System Crash from Rogue Moon Studios released last Spring for PC and Mac through Steam for $14.99. The game recently published some additional DLC, indicating that the developer is interesting in continually improving and expanding the game. System Crash is a card game, although it differs from other card games in that there are no additional items to purchase. All cards are included in the original purchase and unlocked via gameplay.
The developer describes the game as a cyberpunk CCG-inspired by Blade Runner and Neuromancer. I definitely grasped the Blade Runner undertones. The cyberpunk story and theme are a standout for this game. The story takes places in “cutscenes” between quests which amount to card matches against the AI.
There is a LOT of reading. The cutscenes are text conversations between various quest givers. I enjoy reading the quests, but the game remains playable if you skip the text. The game does an excellent job of introducing the concepts of CCGs in the early quests, but you’d be fine without the intro if you’re a card game veteran.

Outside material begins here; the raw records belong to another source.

Machine-learning estimates, not calculations

Task: estimate the ML-predicted HSE06 result for the B_Si-Mg_Si complex in 4H-SiC.
Answer: binding energy (positive if they attract) (between neutral defects) 0.89 eV

Q: What does surrogate HSE06 give for a vacancy of Zn next to interstitial In in InGaZnO4 [P2/m] (an ordered alloy)?
A: The binding energy (positive if they attract) (Fermi level at the valence band's top) is 1.56 eV.

Task: estimate the ML-predicted HSE06 result for the Fe_Ga-Nb_Ga complex in wurtzite GaN.
Answer: binding energy (positive if they attract) (Fe_Ga(0) + Nb_Ga(+1) → Fe_Ga–Nb_Ga(+1)) 0.63 eV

Like other card games, System Crash decks consist of agents, support cards, attack/defense boosters, and direct point cards. Deckbuilding, like other CCGs, is tedious (my least favorite aspect of card games, generally). The game does a good job of explaining how deckbuilding works. The quests require you to actually tweak your decks for individual quests. This isn’t a game where you can pick it up and immediately bash through the matches without taking the time to learn the deck strategies and how to counter them with your deck building.
Overall, I found the game interesting. It captured my attention and, at times, was frustratingly hard to overcome. As all CCGs, a lot of the game is left up to the RNG of which cards you get. One battle in particular hinges on drawing the “Hexagon” card which prevents the other team from passively hacking and gaining OP. I placed two in my deck and it still took three attempts to beat that quest. Still, the unique story coupled with familiar game play made it easy to pick up and play.